Milo is the stage name of Rory Ferreira, a Wisconsin native. While many artists gloat their riches, skill, and flow, Milo elects to critically analyze himself. And while many artists elect to paint themselves an brainiac-type, “cool” nerds a la the characters in the Big Band Theory, Milo is a man genuinely interested in philosophy and thought, two things which bring him great joy (in one song he vows,”I’m going to put this big brain to good use/I’m going to write rap songs to find objective truths”) . His musical verses are more stream-of-consciousness rambles than calculated rhyme schemes, something that makes him often wish he was better at the art (“I just want to rap good and not sell breadsticks”).

In my favorite song, “Folk Metaphysics”, Milo simultaneously questions his own existence, while listing all of the things he wishes he could do better. He raps, “I’m going to be better than my father/I’m going to upload well edited pictures to Flickr/I’m going to eat a lot more Fig Newtons and sign petitions by women’s rights movements.” These are all very relatable, very idealistic, very “American Dream” aspirations. But, he ultimately concludes, these typical acts that presumably lead to happiness aren’t really for him: “I don’t know much about Being and Nothingness/But I might just be a being of nothingness.”

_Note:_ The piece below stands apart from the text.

Relaxed surfaces of PtRuAl2 (P21)

Miller indices refer to the conventional cell with roughly a = 4.8 Å, b = 4.8 Å, c = 4.8 Å, beta = 90.0°. A slab's termination, or an adsorbate's site, needn't be the most stable one. Unless it was free, the lattice is the bulk crystal's, which may come from another functional.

Very little in known about Milo, who also goes by Milo, Rapper or Milo Raps. One of his albums, “I Wish my Brother Rob was here”, is a clear play off rapper Del da Funkee Homosapien’s album “I Wish my Brother George was here”. But Del raps in a goofball, punchline style, completely different from that of Milo. It may be that Milo, his music, and his thoughts, will all remain much of a mystery. It may be, in fact, that the mystery makes his music that much more intriguing.